Gold Under Pressure Amid Trade Optimism, but Inflows and Geopolitics Provide Support

By Bas Kooijman, CEO and Asset Manager, DHF Capital S.A

Gold prices hovered near their lowest level in nearly three weeks on Tuesday, as a firmer dollar and improving global trade sentiment continued to suppress safe-haven demand.

Recent agreements between the US and the EU, as well as signs of progress with China, have eased fears of a full-blown tariff confrontation, encouraging a rotation away from defensive assets.

Investors are now turning their attention to a pivotal stretch of US macro data and this week’s Federal Reserve meeting, where interest rates are widely expected to be held steady. Any unexpected softness in data or a dovish shift in Fed rhetoric could support the metal.
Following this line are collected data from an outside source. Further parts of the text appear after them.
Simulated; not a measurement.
{"formula": "CaCu6As4", "space_group": "I4/mmm", "property": "Bader charges", "method": {"name": "r²SCAN, with Bader's analysis of the density", "program": "our DFT code", "known_error": "In our tests on over 100 crystals, our DFT code's and VASP's mean charges of an element differed by 0.01 e in the median, and by about 0.3 e at most, in perchlorates, where our DFT code's match a calculation with all the electrons."}, "notes": ["Sites are numbered by element in the order of the structure's list, and are given only where an element's atoms differ by 0.05 e or more.", "A Bader charge is not an oxidation state: in a salt it's usually smaller, and in an alloy it also counts how the atoms share the space.", "Our own script averages the atoms' charges, and gives any maximum of the density on a bond between two like atoms of a non-metal or metalloid to those atoms.", "Electrons between the atoms, as in an electride, count as an atom's unless the density has a maximum there."], "structure": {"cell": {"a": 4.078, "c": 21.478}, "sites": [["Ca", "2a", 0, 0, 0], ["Cu", "4d", 0, 0.5, 0.25], ["Cu", "8g", 0, 0.5, 0.1205], ["As", "4e", 0, 0, 0.1863], ["As", "4e", 0, 0, 0.441]], "relaxed_in": "r²SCAN", "starting_structure": "a calculated one from the Alexandria database"}, "values": {"mean_charges_e": {"Ca": 1.43, "Cu": 0.22, "As": -0.69}, "charges_of_unlike_sites_e": {"Cu1": 0.28, "Cu2": 0.2, "As1": -0.59, "As2": -0.79}, "mean_basin_volumes_Å3": {"Ca": 13.6, "Cu": 13.5, "As": 21.0}}, "ground_state": {"method": "r²SCAN", "program": "our DFT code", "energy_above_hull_meV_per_atom": 17, "magnetic_order": "none"}, "run_times": {"this_property": ["Our DFT code, r²SCAN single point with Bader charges (11 atoms, 576 k-points): 23 s on 4 vCPUs (AMD EPYC)."]}}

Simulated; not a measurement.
{"formula": "Zn(OH)F", "space_group": "Pnma", "property": "elastic stiffness", "method": {"name": "r²SCAN, from the stresses under strains of about 1% with the atoms relaxed, at 0 K", "program": "dft", "known_error": "In our tests of r²SCAN on semiconductors and insulators without moments, the bulk modulus was typically 6% from the measured one (167 crystals), and the shear modulus 4%, mostly too high (57)."}, "notes": ["The constants are the independent ones, in Voigt's notation, with x along a and y in the plane of a and b.", "The first three moduli are a polycrystal's, as Hill's means of Reuss's and Voigt's bounds, and they give the sound speeds and the Debye temperature. The hydrostatic bulk modulus is a single crystal's, in the limit of zero pressure. The minimum conductivity is Cahill's estimate of what vibrations alone would carry in the same solid fully disordered, at high temperature, and isn't the crystal's.", "An elastically stable crystal can still have unstable vibrations.", "The remaining notes are on the crystal's structure and ground state.", "A real form can lie above another if it is made at high pressure or temperature. DFT can also misrank two forms, as r²SCAN puts rutile above anatase, and hcp Co above bcc.", "The gap in r²SCAN is typically 20 to 30% too narrow, by our tests."], "caution": "The crystal's structure or ground state is in some doubt; see the notes after the results.", "structure": {"cell": {"a": 10.312, "b": 3.127, "c": 4.63}, "sites": [["Zn", "4c", 0.1286, 0.25, 0.0153], ["O", "4c", 0.4462, 0.25, 0.29], ["H", "4c", 0.4213, 0.25, 0.0884], ["F", "4c", 0.3007, 0.25, 0.7811]], "relaxed_in": "r²SCAN", "starting_structure": "a measured one from the Crystallography Open Database"}, "values": {"bulk_modulus_GPa": 80.0, "shear_modulus_GPa": 33.4, "young_modulus_GPa": 87.9, "poisson_ratio": 0.32, "elastically_stable": true, "elastic_constants_GPa": {"C11": 152, "C12": 72.8, "C13": 54.3, "C22": 169, "C23": 43.3, "C33": 94.4, "C44": 21.0, "C55": 36.0, "C66": 35.7}, "density_g_per_cm3": 4.51, "hydrostatic_bulk_modulus_GPa": 76.0, "bulk_modulus_bounds_GPa": [76.0, 83.9], "shear_modulus_bounds_GPa": [32.0, 34.8], "universal_anisotropy_index": 0.55, "bulk_over_shear_modulus": 2.39, "young_moduli_along_x_y_z_GPa": [105, 130, 72.7], "linear_compressibilities_along_x_y_z_per_TPa": [2.39, 2.87, 7.9], "longitudinal_sound_speed_km_per_s": 5.25, "transverse_sound_speed_km_per_s": 2.72, "mean_sound_speed_km_per_s": 3.05, "debye_temperature_K": 431, "minimum_lattice_thermal_conductivity_W_per_m_K": 1.3}, "ground_state": {"method": "r²SCAN", "program": "dft", "energy_above_hull_meV_per_atom": 25, "magnetic_order": "none"}, "notes_on_the_results": {"notes": ["The remaining notes are on the crystal's structure and ground state.", "The crystal lies 25 meV per atom above another structure of this formula, one built by analogy with a form of CdOHF, in space group P2_12_12_1."]}, "run_times": {"this_property": ["r²SCAN relaxation in a fixed cell for the elastic constants, 7 runs (16 atoms, 140 k-points): from 7 s (2 steps) to 21 s (5 steps) on 16 vCPUs (AMD EPYC), summing to 1.8 min."]}}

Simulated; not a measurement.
{"formula": "SrTiPt2Al", "space_group": "I-4m2", "property": "orbital make-up of the electronic states", "method": {"name": "r²SCAN, with Löwdin's projections of the states", "program": "our DFT code", "known_error": "In our tests on 61 crystals, our DFT code and VASP agreed within 0.05 eV on a centre and 1 point on a share nine times in ten, but another choice of orbitals often changes a share by 10 to 60% of itself, and typically moves a centre by 0.1 eV, or by 0.3 for an early metal's d and 0.7 for a metal's p."}, "notes": ["Our DFT code projects the states on free atoms' orbitals, made orthogonal by Löwdin's method, and our own script averages over energy, so counts and shares are approximate.", "A shell's centre is the mean energy of the middle 80% of its filled states, over all its element's atoms, and its marks are the means around their 10% and 90% points. Its count includes its share of the bonds, so a formally empty shell has one too.", "Energies are from the Fermi level, and states are counted down to −12 eV, or −17 for Ti 3d and Al 3p. A shell may have gaps between its marks, so its centre is a mean and needn't be a level. Weight in a distant band can pull a mark far out, and the centre too.", "Densities of states are of both spins, and are converged to about 5%, except beside narrow peaks and in dips. Those at the Fermi level are averaged over about 0.1 eV, so beside a steep edge they take in its tail.", "The rest of the states lies in shells that aren't named, such as most elements' outer s, or in no orbital, as between the atoms. Most metals' empty p shells aren't projected on, so their neighbours' counts and shares take in part of that weight.", "The empty d shell of Sr is projected on for the shares, and not for the counts.", "The d shell of Sr is wide enough to take in part of the neighbours' states, so its weight at the Fermi level can be too high.", "These states are calculated without spin–orbit coupling, which would split Pt 5d."], "values": {"filled_shells": {"Ti 3d": {"electrons_per_atom": 2.8, "centre_eV": -2.38, "lower_mark_eV": -4.8, "upper_mark_eV": -0.2}, "Pt 5d": {"electrons_per_atom": 9.0, "centre_eV": -3.99, "lower_mark_eV": -5.0, "upper_mark_eV": -2.9}, "Al 3p": {"electrons_per_atom": 2.4, "centre_eV": -3.36, "lower_mark_eV": -5.7, "upper_mark_eV": -0.3}}, "states_at_the_fermi_level_per_eV_per_atom": 1.0, "mean_states_per_eV_per_atom_in_ranges_from_the_fermi_level": {"−1.5 to 0 eV": 0.49, "−0.3 to 0 eV": 0.78, "0 to 0.3 eV": 1.09, "0 to 1.5 eV": 0.79}, "shares_at_the_fermi_level_percent": {"Ti 3d": 42, "Al 3p": 17, "Sr 4d": 16, "Pt 5d": 13, "the rest": 13}, "states_at_the_fermi_level_per_eV_per_atom_of_its_element": {"Sr 4d": 0.79, "Ti 3d": 2.08, "Pt 5d": 0.32, "Al 3p": 0.86}}, "structure": {"cell": {"a": 4.2, "c": 11.476}, "sites": [["Sr", "2a", 0, 0, 0], ["Ti", "2c", 0, 0.5, 0.25], ["Pt", "4e", 0, 0, 0.3794], ["Al", "2d", 0, 0.5, 0.75]], "relaxed_in": "r²SCAN", "starting_structure": "a calculated one from the Alexandria database"}, "ground_state": {"method": "r²SCAN", "program": "our DFT code", "energy_above_hull_meV_per_atom": 29, "magnetic_order": "none"}, "notes_on_the_results": {"notes": ["Within 1.5 eV of the Fermi level the density of states, per eV and atom and averaged over about 0.1 eV, is highest (1.53) at the upper end of that range. Within 1.5 eV of the Fermi level it is lowest (0.20) at −1.05 eV."]}, "run_times": {"this_property": ["Our DFT code, r²SCAN single point with density of states, 2 runs (5 atoms, 9×9×9 k-mesh, 17×17×17 k-mesh for the density of states): 61 to 82 s each on 4 vCPUs.", "Of these, the runs added for the analysis of the shells (methods run: r²SCAN) used 4.1 vCPU-minutes.", "Of these, the runs added for the analysis of the Fermi level (methods run: r²SCAN) used 5.5 vCPU-minutes.", "A calculation may also rest on runs that weren't added for it."]}}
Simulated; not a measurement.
{"formula": "ZrIrPdAl", "space_group": "F-43m", "property": "plasma frequency and Fermi velocity", "method": {"name": "r²SCAN", "program": "The DFT code and BoltzTraP2 26.3.1", "known_error": "In our tests on 28 metals, its plasma frequencies missed the measured ones by 13% in the median and were mostly too high, most of all in the magnets Fe and FeSn, at 1.7 and 2.6 times the measured."}, "notes": ["BoltzTraP2 interpolated the bands from 256 irreducible k-points. The sums over the Fermi surface are at 300 K, without spin–orbit coupling. The plasma frequency is Drude's, unscreened. All electrons are taken to have one mean free path λ, which isn't calculated. Correlations that make electrons heavier are left out."], "values": {"plasma_frequency_eV": 4.73, "rms_fermi_velocity_1e5_m_per_s": 5.3, "resistivity_times_mean_free_path_1e-16_ohm_m2": 12.0}, "structure": {"cell": {"a": 6.375}, "sites": [["Zr", "4a", 0, 0, 0], ["Ir", "4c", 0.25, 0.25, 0.25], ["Pd", "4d", 0.75, 0.75, 0.75], ["Al", "4b", 0.5, 0.5, 0.5]], "relaxed_in": "r²SCAN", "starting_structure": "a calculated one from the Alexandria database"}, "ground_state": {"method": "r²SCAN", "program": "dft", "energy_above_hull_meV_per_atom": 63, "magnetic_order": "none"}, "notes_on_the_results": {"notes": ["On their own k-mesh, these sums have 0.49 states per eV and atom at the Fermi level."]}, "run_times": {"this_property": ["r²SCAN single point with band energies, 5 runs (4 atoms, 9×9×9 k-mesh): from 8 s (bands at 47 k-points) to 12 s (bands at 256 k-points) on 4 vCPUs (AMD EPYC), summing to 46 s.", "BoltzTraP2, band interpolation and Boltzmann transport, 3 runs (4 atoms, 2 bands): from 5 s (47 irreducible k-points) to 5 s (256 irreducible k-points) on 4 vCPUs (AMD EPYC), summing to 15 s.", "Together these used 4.1 vCPU-minutes."]}}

Despite current weakness, gold remains underpinned by long-term demand drivers. Exchange-traded funds registered a net inflow of 13.4 tonnes in the week ending July 25, the strongest weekly addition in a month, suggesting ongoing investor interest.

Geopolitical risks also persist. Russian airstrikes in Ukraine continued, even as diplomatic pressure mounts. US President Donald Trump shortened his ceasefire deadline to just “ten or twelve days,” warning of severe sanctions on Moscow.